In this paper, we investigate universal inequalities for eigenvalues of a clamped plate problem on a bounded domain in an $n$-dimensional hyperbolic space. It is well known that, for a bounded domain in the $n$-dimensional Euclidean space, Payne, Pólya and Weinberger (1955), Hook (1990) and Chen and Qian (1990) studied universal inequalities for eigenvalues of the clamped plate problem. Recently, Cheng and Yang (2006) have derived the Yang-type universal inequality for eigenvalues of the clamped plate problem on a bounded domain in the $n$-dimensional Euclidean space, which is sharper than the other ones. For a domain in a unit sphere, Wang and Xia (2007) have also given a universal inequality for eigenvalues. For a bounded domain in the $n$-dimensional hyperbolic space, although many mathematicians want to obtain a universal inequality for eigenvalues of the clamped plate problem, there are no results on universal inequalities for eigenvalues.
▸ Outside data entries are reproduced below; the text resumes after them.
First-principles data

crystal	symmetry	case	lab value	theory	remark	result
Sb₃Se₄	C2/m, monoclinic	2D slab, 1L	-	BEEF-vdW	-	calculated band gap 0.0 eV
Fe₁₁Si₅ (iron silicide)	Pm3̄m, cubic	Sn_Fe (next to 8 Fe), x_Sn = 4.55%	-	PBEsol+DMFT	-	largest lasting moment of a d shell in the paramagnet 2.390 μB; largest instantaneous moment of a d shell 2.638 μB
WRuNi₂ intermetallic	I4/mmm, tetragonal	(100) facet, 7.3 Å thick film	-	r2SCAN	-	mean distance to the nearest neighbour 2.478 Å; distance between the film's outermost nuclei 5.482 Å; shortest distance between two atoms 2.456 Å
SrCaPtLi intermetallic	Cm, monoclinic	-	-	r2SCAN	-	volume 30 Å³ per atom
V3N2	R-3c	(0001) surface, 7.1 Å film	-	LDA	-	density of states within about 0.2 eV of the Fermi level 0.910 states/eV per atom
GaB3N3P	P3m1	S substituting for N (next to 1 B), 3.7% S	-	HSE06	-	calculated widest gap near the Fermi level 1.430 eV; calculated gap between filled and empty levels 0.000 eV
Ru₅Co₃Ge₂Si₆	P4mm, tetragonal	Ni_Si (site 4 of 6), x_Ni = 16.7%	-	AM05	-	density of states within about 0.4 eV of the Fermi level 0.618 states/eV per atom; spin polarisation near the Fermi level -12.63 %; largest spin moment on one atom 0.663 μB
Sr2Ir3AuGa4	C222	Ge substituting for Ga (site 1 of 3), 1 in 12	-	r2SCAN	-	density of states within about 0.4 eV of the Fermi level 0.455 states/eV per atom
NbAu₄ intermetallic	I4/m, tetragonal	(110) facet, 13.5 Å thick film	-	HSE06	doubtful: it includes the strain energy of another functional's geometry	surface energy 1.1 J/m²
LaCrF₆ (lanthanum chromium fluoride)	Fm3̄m, cubic	-	-	optB86b-vdW+U+SOC	-	calculated band gap 4.0 eV
wolframite-type indium vanadate(001) surface	-	7.4 Å thick film	-	MACE-MPA-0 (machine-learned potential)	-	surface energy 0.8 J/m²
In₃BN₄	P4̄3m, cubic	Hᵢ×, vs. pure elements, 64 atoms/cell	-	PBEsol	-	formation energy -0.5 eV
chalcopyrite magnesium silicon arsenide	-	Sb_Mg, 1 of 16 replaced	undoped MgSiAs2 (I-42d): optical gap = 1.83 eV (at an unstated temperature)	MS-B86bl	doubtful	calculated widest gap near the Fermi level 0.365 eV
Sn5HgSe6	C2/m	Ag substituting for Sn (site 1 of 3), 1 in 15	-	r2SCAN	-	density of states within about 0.4 eV of the Fermi level 0.265 states/eV per atom
Ni₄Cu₃Al intermetallic	I4/mmm, tetragonal	(100) facet, 3.6 Å thick film	-	r2SCAN	-	surface energy 2.2 J/m²
Pd₅Sn intermetallic	Cmmm, orthorhombic	Va_Pd× (site 3 of 3), simulation box of 36 atoms	-	HISS	-	density of states within about 0.4 eV of the Fermi level 0.357 states/eV per atom
SrCa5SSe3Te2	Cm	-	-	r2SCAN	-	formation energy -2.2 eV per atom
Al₂TeSeS₃	Cm, monoclinic	-	-	HSE06+D3(BJ)	-	electron effective mass 0.26 electron masses
Mg₈SiSn₃	-	(111)-cut slab, roughly 12 Å in thickness, outermost Mg sites occupied by Cd	-	HISS+SOC	-	electron affinity 3.6 eV
Hf₂Co₃Si₄ (hafnium cobalt silicide)	P2₁/c, monoclinic	Va_Co× (6-fold site), simulation box of 36 atoms	-	PBEsol	-	density of states within about 0.4 eV of the Fermi level 0.495 states/eV per atom
AlB2-type yttrium diboride(101̄1) surface	P6/mmm, hexagonal	15.9 Å thick film	bulk YB2 (P6/mmm): band gap = 0 eV (metallic, no gap)	r2SCAN	-	calculated band gap 0.0 eV
NbCuTe2	P21/m	(001) surface, 13.8 Å film	-	r2SCAN+SOC	-	density of states within about 0.2 eV of the Fermi level 0.283 states/eV per atom
TiVMoCo intermetallic	P4mm, tetragonal	(110) facet, 6.4 Å thick film	-	optB86b-vdW	-	density of states within about 0.2 eV of the Fermi level 1.371 states/eV per atom
Y8RuCu2	-	(110) film, about 10 Å thick (on the ordered crystal's own axes), with Gd for the outermost Y	-	PBEsol	-	calculated band gap 0.0 eV
Ru₂Co₂NiAl₅ intermetallic	Amm2, orthorhombic	(010) facet, 8.1 Å thick film	-	HSE06	-	density of states within about 0.2 eV of the Fermi level 0.309 states/eV per atom; spin polarisation near the Fermi level -1.50 %; largest spin moment on one atom 1.828 μB
Ca₂RuSi₂ (calcium ruthenium silicide)	C2/m, monoclinic	(001) facet, 8.8 Å thick film	-	HSE06	-	work function 3.1 eV
SrZnCdGa₂ intermetallic	C2, monoclinic	-	-	r2SCAN	-	lattice constant a 6.232 Å; lattice constant b 11.26 Å; lattice constant c 4.427 Å; density 6.172 g/cm³; mean distance to the nearest neighbour 2.745 Å; mean distance from Cd to its 4 nearest neighbours 2.699 Å
InGa₃N₂As₂(112̄0) surface	R3m, rhombohedral	5.4 Å thick film	-	HSE06	-	ionization energy 5.3 eV
YAgSe2	P212121	(001) surface, 13.6 Å film	-	r2SCAN	-	electron affinity 4.5 eV
Cs2InCl5	I4mm	Ga substituting for In, 1 in 4	-	GW (G0W0 from PBEsol)	-	calculated widest gap near the Fermi level 5.977 eV; calculated gap between filled and empty levels 5.977 eV
HfZrN2O	I4mm	-	-	TM	-	calculated smallest direct gap 2.177 eV
HfNb5C3N3	P3m1	Pb substituting for Hf, 1 in 4	-	PET-OMAD-S (machine-learned potential)	-	substitution energy 7.9 eV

DFT results

According to HSE06+D3(BJ), a vanadium substitutional on Mo in MoOCl4 (space group I4, tetragonal) (1 in 4) has a calculated largest spacing between adjacent energy levels near the Fermi level of 2.132 eV, a calculated gap between the highest occupied and lowest unoccupied levels of 2.132 eV, a total magnetization of the cell of 1 Bohr magnetons and a maximum spin magnetic moment on a single atom of 0.424 Bohr magnetons.

According to HSE06, a S substitutional on O (S_O) in FrBe2BO3F2 (space group R32, rhombohedral) (1 in 12) has a calculated largest spacing between adjacent energy levels near the Fermi level of 5.666 eV and a calculated gap between the highest occupied and lowest unoccupied levels of 5.666 eV.

According to LDA, a N substitutional on Se (N_Se) (site 2 of 4) in ordered ZnS0.5Se0.5 (space group Pm, monoclinic) (1 in 8) has a calculated largest spacing between adjacent energy levels near the Fermi level of 1.350 eV and a calculated gap between the highest occupied and lowest unoccupied levels of 0.000 eV.

According to r2SCAN+D3(BJ), Te substituting for Al in RuAl2 (space group Fddd) (1 in 32) has a calculated largest spacing between adjacent energy levels near the Fermi level of 0.287 eV and a calculated gap between the highest occupied and lowest unoccupied levels of 0.000 eV. In the lab, undoped RuAl2 (Fddd) shows a band gap of 0.3 eV (polycrystal, 95% dense, Arrhenius fit of resistivity above 500 K).

According to DD-RSH-CAM, ordered LuTa0.5Nb0.5O4 (space group P2, monoclinic) has a calculated largest spacing between adjacent energy levels near the Fermi level of 6.590 eV and a calculated gap between the highest occupied and lowest unoccupied levels of 6.590 eV.

According to HSE06, a neutral Ga-on-B antisite defect (Ga_B) (site 1 of 3) in GaAl4B3N8 (space group Cm, monoclinic) (32-atom cell) has a calculated largest spacing between adjacent energy levels near the Fermi level of 5.591 eV and a calculated gap between the highest occupied and lowest unoccupied levels of 5.591 eV.

According to HSE12s, the mercury zinc iron selenide Hg3Zn5FeSe9 (space group Cm, monoclinic) (close pair) (remark: doubtful) has a calculated largest spacing between adjacent energy levels near the Fermi level of 0.898 eV.

According to TASK, a neutral Al-site vacancy (V_Al) (next to 2 As and 2 P) in ordered Ga0.25Al0.75P0.5As0.5 (space group P-4m2, tetragonal) (32-atom cell) has a calculated largest spacing between adjacent energy levels near the Fermi level of 2.013 eV and a calculated gap between the highest occupied and lowest unoccupied levels of 0.000 eV.

According to HLE16, a Te substitutional on Bi (Te_Bi) in intermetallic Cs2AuBi (space group Cmcm, orthorhombic) (1 in 8) has a calculated largest spacing between adjacent energy levels near the Fermi level of 0.700 eV and a calculated gap between the highest occupied and lowest unoccupied levels of 0.268 eV.

At the HSE06 level, Al substituting for Te in TeO3 (space group R-3c) (1 in 8) shows a calculated largest spacing between adjacent energy levels near the Fermi level of 1.431 eV, a calculated gap between the highest occupied and lowest unoccupied levels of 0.000 eV, a total magnetization of the cell of 3 Bohr magnetons and a maximum spin magnetic moment on a single atom of 0.445 Bohr magnetons. Experiment gives undoped TeO3 (R-3c) a band gap of 3.1 eV (reanalysis of a published diffuse reflectance spectrum).

At the HSE06 level, ordered Mg0.125Zn0.875O (space group C2/m, monoclinic) shows a calculated largest spacing between adjacent energy levels near the Fermi level of 2.996 eV and a calculated gap between the highest occupied and lowest unoccupied levels of 2.996 eV.

At the r2SCAN+D3(BJ) level, N substituting for O (next to 1 Mg and 3 Sn) in Mg3Sn2ZnO6 (space group Pm) (1 in 24) shows a calculated largest spacing between adjacent energy levels near the Fermi level of 1.745 eV and a calculated gap between the highest occupied and lowest unoccupied levels of 0.234 eV.

According to DD-r2SCANH, Ag2GeS3 (space group Cm, monoclinic) has a calculated largest spacing between adjacent energy levels near the Fermi level of 1.880 eV and a calculated gap between the highest occupied and lowest unoccupied levels of 1.880 eV. In the lab, Ag2GeS3 (Cmc21) shows a band gap of 1.98 eV (optical absorption edge).

According to LDA, a neutral I vacancy in MgHgI2 (space group P63/mmc) (32-atom cell) (remark: doubtful: the moment doesn't fit the electron count, so bands are partly filled on this k-mesh) has a calculated largest spacing between adjacent energy levels near the Fermi level of 1.618 eV and a calculated gap between the highest occupied and lowest unoccupied levels of 0.000 eV.

According to HSE06, ordered AlP0.5As0.5 (space group P1, triclinic) has a calculated largest spacing between adjacent energy levels near the Fermi level of 2.383 eV and a calculated gap between the highest occupied and lowest unoccupied levels of 2.383 eV.

According to PBEsol, the magnesium cadmium zinc sulfide MgCd4ZnS6 (space group Pm, monoclinic) has a calculated largest spacing between adjacent energy levels near the Fermi level of 1.361 eV and a calculated gap between the highest occupied and lowest unoccupied levels of 1.361 eV.

At the HISS level, a Sb substitutional on Cd (Sb_Cd) (next to 4 Te) in ordered CdS0.25Te0.75 (space group Pmm2, orthorhombic) (1 in 16) shows a calculated largest spacing between adjacent energy levels near the Fermi level of 0.701 eV and a maximum spin magnetic moment on a single atom of 0.375 Bohr magnetons.

At the PBEsol level, a Sn substitutional on Ga (Sn_Ga) in magnesium gallium aluminum oxide MgGaAlO4 (space group C2/m, monoclinic) (1 in 6) shows a calculated largest spacing between adjacent energy levels near the Fermi level of 2.873 eV and a calculated gap between the highest occupied and lowest unoccupied levels of 0.000 eV.

At the HSE06 level, a S substitutional on Se (S_Se) in cubic Na3PSe4 (space group I-43m, cubic) (1 in 16) shows a calculated largest spacing between adjacent energy levels near the Fermi level of 2.241 eV and a calculated gap between the highest occupied and lowest unoccupied levels of 2.241 eV.

According to SCAN+rVV10, a Bi substitutional on Sn (Bi_Sn) in Sn3PtS7Te (space group R3m, rhombohedral) (1 in 6) has a calculated largest spacing between adjacent energy levels near the Fermi level of 0.282 eV and a calculated gap between the highest occupied and lowest unoccupied levels of 0.000 eV.

According to vdW-DF-C09, an I substitutional on S (I_S) in ordered MgS0.5Se0.5 (space group I-42d, tetragonal) (25% I) has a calculated largest spacing between adjacent energy levels near the Fermi level of 2.211 eV and a calculated gap between the highest occupied and lowest unoccupied levels of 0.000 eV.

At the DD-r2SCANH level, rhombohedral Bi2Se3 shows a calculated largest spacing between adjacent energy levels near the Fermi level of 0.852 eV and a calculated gap between the highest occupied and lowest unoccupied levels of 0.852 eV. Measurements on it find a band gap of 0.2 eV (trigonal layered, optical measurement).

According to DD-r2SCANH, BeZnGe2N4 (space group I-4) has a calculated largest spacing between adjacent energy levels near the Fermi level of 4.367 eV and a calculated gap between the highest occupied and lowest unoccupied levels of 4.367 eV.

At the LDA level, a Mo substitutional on P (Mo_P) in PH4I (space group P4/nmm, tetragonal) (1 in 8) (remark: doubtful) shows a calculated largest spacing between adjacent energy levels near the Fermi level of 0.868 eV.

The main reason that one could not derive a universal inequality is that one cannot find appropriate trial functions. In this paper, by constructing “nice” trial functions, we obtain a universal inequality for eigenvalues of the clamped plate problem on a bounded domain in the hyperbolic space. Furthermore, we can prove that if the first eigenvalue of the clamped plate problem tends to $\tfrac {(n-1)^4}{16}$ when the domain tends to the hyperbolic space, then all of the eigenvalues tend to $\tfrac {(n-1)^4}{16}$.